The live proof harness consumes this package with --endpoint-package and
refuses endpoint, region, or scratch bucket values that do not match it before
it performs any S3 or OpenTofu operation.
The repo-managed live inventory entrypoint is:
just ha-state-candidate-inventory
Use it before writing a candidate contract. It classifies known live object-store
and storage surfaces, including the current RustFS state path, staging MinIO,
TCFS/SeaweedFS, Sting local-path storage, and Longhorn. It is intentionally
read-only and may report NO_LIVE_HA_STATE_CANDIDATE; that is valid evidence,
not a command failure, unless --fail-without-candidate is set.
The harness is intentionally scratch-only. It creates or verifies a non-state
scratch bucket, keeps all object keys under
.gloriousflywheel/ha-state-candidate/, refuses the active tofu-state bucket,
and refuses the protected attic, arc-runners, gitlab-runners, and
runner-dashboard state keys. The disposable OpenTofu proof must be run with
--use-lockfile; the harness fails early if the repo-managed OpenTofu binary is
older than the native S3 lockfile-capable version required by this contract.

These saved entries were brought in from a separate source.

Task: estimate the DFT-r2SCAN result for BiAlO3 (space group I4/mcm) (on the lattice of InAlO3).
Answer: average nearest-neighbor distance 1.945 Å and average of the 4 shortest interatomic distances from the Bi site 2.396 Å

Task: estimate the DFT-PBE result for wurtzite BeTe (space group P63mc) (+1.5% biaxial strain in the (0001) plane, other dimensions held).
Answer: average nearest-neighbor distance 2.473 Å, shortest Te–neighbor distance in the first coordination shell 2.473 Å and d_max from Te to its first coordination shell 2.478 Å

Task: estimate the DFT-PBE result for trigonal Ga₃NPAs (space group P3m1, No. 156) (+2.4% biaxial strain in the (11-20) plane, other dimensions held).
Answer: average nearest-neighbor distance 2.231 Å, shortest N–neighbor distance in the first coordination shell 1.995 Å and d_max from N to its first coordination shell 2.345 Å

Task: estimate the DFT-PBEsol result for an atomically thin sheet of cadmium fluoride (CdF₂).
Answer: average nearest-neighbor distance 2.243 Å, vertical distance between the top and bottom atoms 1.992 Å, a-axis lattice constant 3.481 Å and average of the 3 shortest interatomic distances from the F site 2.243 Å

Task: estimate the DFT-PBE result for monoclinic Na₅Sb₅P₆H₂ (space group Cm, No. 8) (+1.5% shear strain between [100] and [010]).
Answer: average nearest-neighbor distance 2.475 Å, shortest Na–neighbor distance in the first coordination shell 2.418 Å and d_max from Na to its first coordination shell 3.780 Å

Task: estimate the PBE+D3(BJ) result for Ti2S3Se (space group P3m1) (-2.4% biaxial strain in the (0001) plane, other dimensions held).
Answer: average nearest-neighbor distance 2.412 Å, shortest S–neighbor distance in the first coordination shell 2.374 Å and d_max from S to its first coordination shell 2.401 Å

Q: What does DFT-PBE give for monoclinic ordered Hf₀.₅Ti₀.₅Si (space group P2₁/m, No. 11) (+3.38% shear strain between [010] and [100])?
A: The average nearest-neighbor distance is 2.514 Å, the shortest Si–neighbor distance in the first coordination shell is 2.392 Å and the d_max from Si to its first coordination shell is 2.842 Å.

Task: estimate the DFT-PBEsol result for Ru5Co3Al8 (space group Pmmm) (+2.25% shear strain between [010] and [001]).
Answer: average nearest-neighbor distance 2.501 Å, shortest Ru–neighbor distance in the first coordination shell 2.525 Å and d_max from Ru to its first coordination shell 2.961 Å

Task: estimate the DFT-r2SCAN result for an atomically thin sheet of ordered In₀.₅Ga₀.₅S₀.₅Se₀.₅ (-0.5% biaxial strain in its plane).
Answer: average nearest-neighbor distance 2.497 Å, vertical distance between the top and bottom atoms 5.013 Å, shortest Ga–neighbor distance in the first coordination shell 2.399 Å and d_max from Ga to its first coordination shell 2.622 Å

Task: estimate the DFT-PBE result for TaNbC2 (space group P-6m2) (+2.4% biaxial strain in the (10-10) plane, other dimensions held).
Answer: average nearest-neighbor distance 2.248 Å, shortest Ta–neighbor distance in the first coordination shell 2.211 Å and d_max from Ta to its first coordination shell 2.363 Å

Q: What does DFT-PBE give for tetragonal ordered Sc₀.₅Al₀.₅N (space group P4/mmm, No. 123) (on the lattice of ScGaN2)?
A: The average nearest-neighbor distance is 2.206 Å and the average of the 6 shortest interatomic distances from the Al site is 2.213 Å.

Q: What does DFT-r2SCAN give for hexagonal Cu-Sn compound CuSn (space group P6₃/mmc, No. 194) (on the lattice of AuSn)?
A: The average nearest-neighbor distance is 2.839 Å and the average of the 8 shortest interatomic distances from the Cu site is 2.859 Å.

Q: What does DFT-PBE give for trigonal Ti₂CN (space group P3̄m1, No. 164) (on the lattice of Zr2CN)?
A: The average nearest-neighbor distance is 2.317 Å and the average of the 6 shortest interatomic distances from the Ti site is 2.331 Å.

Q: What does DFT-PBEsol give for an atomically thin sheet of InScSTe₂?
A: The average nearest-neighbor distance is 2.738 Å, the vertical distance between the top and bottom atoms is 6.511 Å, the a-axis lattice constant is 4.032 Å and the average of the 3 shortest interatomic distances from the Sc site is 2.513 Å.

Task: estimate the DFT-PBE result for cubic lanthanum selenide (LaSe) (space group Fm3̄m, No. 225) (on the lattice of LaS).
Answer: average nearest-neighbor distance 2.939 Å and average of the 6 shortest interatomic distances from the Se site 2.939 Å

Task: estimate the DFT-PBEsol result for hexagonal Nb-Ru compound NbRu (space group P6̄m2, No. 187) (on the lattice of NbCu).
Answer: average nearest-neighbor distance 2.726 Å and average of the 12 shortest interatomic distances from the Ru site 2.758 Å

Q: What does DFT-PBE give for orthorhombic WCrGe₂Si₂ (space group Amm2, No. 38) (+3% biaxial strain in the (001) plane, other dimensions held)?
A: The average nearest-neighbor distance is 2.606 Å, the shortest W–neighbor distance in the first coordination shell is 2.666 Å and the d_max from W to its first coordination shell is 2.732 Å.

Task: estimate the DFT-PBEsol result for 1T-PdTe₂ (+3.38% shear strain between [1-100] and [0001]).
Answer: average nearest-neighbor distance 2.684 Å, shortest Te–neighbor distance in the first coordination shell 2.684 Å and d_max from Te to its first coordination shell 2.703 Å

Task: estimate the DFT-PBEsol result for tetragonal SiSe₂ (space group I4̄2d, No. 122) (on the lattice of SiS2).
Answer: average nearest-neighbor distance 2.264 Å and average of the 2 shortest interatomic distances from the Se site 2.264 Å

Q: What does DFT-PBEsol give for trigonal PbGeSi (space group P3m1, No. 156) (on the lattice of SnGeSi)?
A: The average nearest-neighbor distance is 2.470 Å and the average of the 4 shortest interatomic distances from the Pb site is 2.639 Å.

Q: What does DFT-PBEsol give for trigonal gallium aluminum nitride (Ga₂AlN₃) (space group P3m1, No. 156) (+4.5% biaxial strain in the (0001) plane, other dimensions held)?
A: The average nearest-neighbor distance is 1.956 Å, the shortest Ga–neighbor distance in the first coordination shell is 1.971 Å and the d_max from Ga to its first coordination shell is 2.007 Å.

Q: What does DFT-PBEsol give for tetragonal magnesium titanium oxide (MgTiO₃) (space group I4/mcm, No. 140) (on the lattice of MgHfO3)?
A: The average nearest-neighbor distance is 2.095 Å and the average of the 6 shortest interatomic distances from the Ti site is 2.022 Å.

Q: What does DFT-PBEsol give for hexagonal ordered Sr₀.₅Ca₀.₅O (space group P6̄m2, No. 187) (+2% uniaxial strain along [1-100], other dimensions held)?
A: The average nearest-neighbor distance is 2.460 Å, the shortest Ca–neighbor distance in the first coordination shell is 2.439 Å and the d_max from Ca to its first coordination shell is 2.476 Å.

Task: estimate the DFT-PBEsol result for monoclinic lanthanum yttrium tantalum oxide (LaYTa₂O₈) (space group P2, No. 3) (+1.6% uniaxial strain along [001], other dimensions held).
Answer: average nearest-neighbor distance 1.999 Å, shortest Y–neighbor distance in the first coordination shell 2.305 Å and d_max from Y to its first coordination shell 2.580 Å

Q: What does DFT-PBEsol give for monoclinic ordered Cd₀.₂₅Zn₀.₇₅S₀.₈₇₅Se₀.₁₂₅ (space group Cm, No. 8) (+1.5% biaxial strain in the (010) plane, other dimensions held)?
A: The average nearest-neighbor distance is 2.377 Å, the shortest S–neighbor distance in the first coordination shell is 2.334 Å and the d_max from S to its first coordination shell is 2.553 Å.

Q: What does DFT-PBEsol give for an atomically thin sheet of BiSb₃Se₂Te₄ (+1% uniaxial strain along a shortest lattice vector, other dimensions held)?
A: The average nearest-neighbor distance is 2.973 Å, the vertical distance between the top and bottom atoms is 7.054 Å, the shortest Te–neighbor distance in the first coordination shell is 2.938 Å and the d_max from Te to its first coordination shell is 3.042 Å.

Task: estimate the PBE+D3(BJ) result for orthorhombic ordered Cd₀.₅Mg₀.₅BrI (space group Pmm2, No. 25) (+2.4% shear strain between [010] and [001]).
Answer: average nearest-neighbor distance 2.645 Å, shortest Cd–neighbor distance in the first coordination shell 2.636 Å and d_max from Cd to its first coordination shell 2.791 Å

Task: estimate the DFT-r2SCAN result for monoclinic ordered Ta₀.₇₅Nb₀.₂₅N (space group C2, No. 5) (+1.12% shear strain between [010] and [100]).
Answer: average nearest-neighbor distance 2.211 Å, shortest Nb–neighbor distance in the first coordination shell 2.215 Å and d_max from Nb to its first coordination shell 2.281 Å

Q: What does rev-vdW-DF2 give for hexagonal Ge₂Sb₂Te₅ (+1.8% shear strain between [11-20] and [0001])?
A: The average nearest-neighbor distance is 2.990 Å, the shortest Sb–neighbor distance in the first coordination shell is 3.005 Å and the d_max from Sb to its first coordination shell is 3.197 Å.

Q: What does DFT-r2SCAN give for Tl2SeBr6 (space group Fm-3m) (on the lattice of K2SeBr6)?
A: The average nearest-neighbor distance is 2.832 Å and the average of the 12 shortest interatomic distances from the Tl site is 3.709 Å.

Q: What does DFT-r2SCAN give for a sheet of Sn2SeTe (+1% biaxial strain in its plane)?
A: The average nearest-neighbor distance is 2.779 Å, the vertical distance between the top and bottom atoms is 3.111 Å, the shortest Sn–neighbor distance in the first coordination shell is 2.671 Å and the d_max from Sn to its first coordination shell is 3.268 Å.

Q: What does DFT-PBEsol give for orthorhombic Cs₂SiP₂ (space group Ibam, No. 72) (-1.5% uniaxial strain along [010], other dimensions held)?
A: The average nearest-neighbor distance is 2.745 Å, the shortest Si–neighbor distance in the first coordination shell is 2.278 Å and the d_max from Si to its first coordination shell is 2.278 Å.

For restart or node-maintenance evidence, run it
with --endpoint-package <endpoint-package.json> --keep-scratch-bucket --checkpoint-file <path> before the event and --endpoint-package <endpoint-package.json> --verify-existing --from-checkpoint <path> after the
event. The checkpoint records the endpoint package digest, so verification
refuses a different endpoint package file even if the endpoint and scratch
bucket coordinates match. When the proof is captured, clean the retained
scratch object and bucket with
--cleanup-checkpoint --delete-scratch-bucket --from-checkpoint <path>.
Source Notes
- OpenTofu’s S3 backend stores state at a bucket/key and recommends bucket versioning for recovery: https://opentofu.org/docs/v1.9/language/settings/backends/s3/.
- OpenTofu 1.10 introduced native S3 lockfile support; the candidate proof must verify the exact OpenTofu version and locking mode used by this repo before relying on it: https://opentofu.org/docs/v1.10/intro/whats-new/.
- MinIO/AIStor erasure-coded deployments have explicit read/write quorum behavior; a cluster-local proof must use that topology intentionally, not assume that one PVC or one node is enough: https://docs.min.io/aistor/operations/core-concepts/erasure-coding/.
- RustFS troubleshooting docs describe
rc admin heal-style repair, but the currently deployed image lacksrcandrustfs-admin, so current live repair authority is not proved: https://docs.rustfs.com/troubleshooting/healing.html.
Boundary
This is OpenTofu state authority work.
It is not Bazel remote execution. It is not BCR publication. It is not proof of CAS/action-cache durability. Those lanes can proceed only through their own authority contracts and default-branch proofs.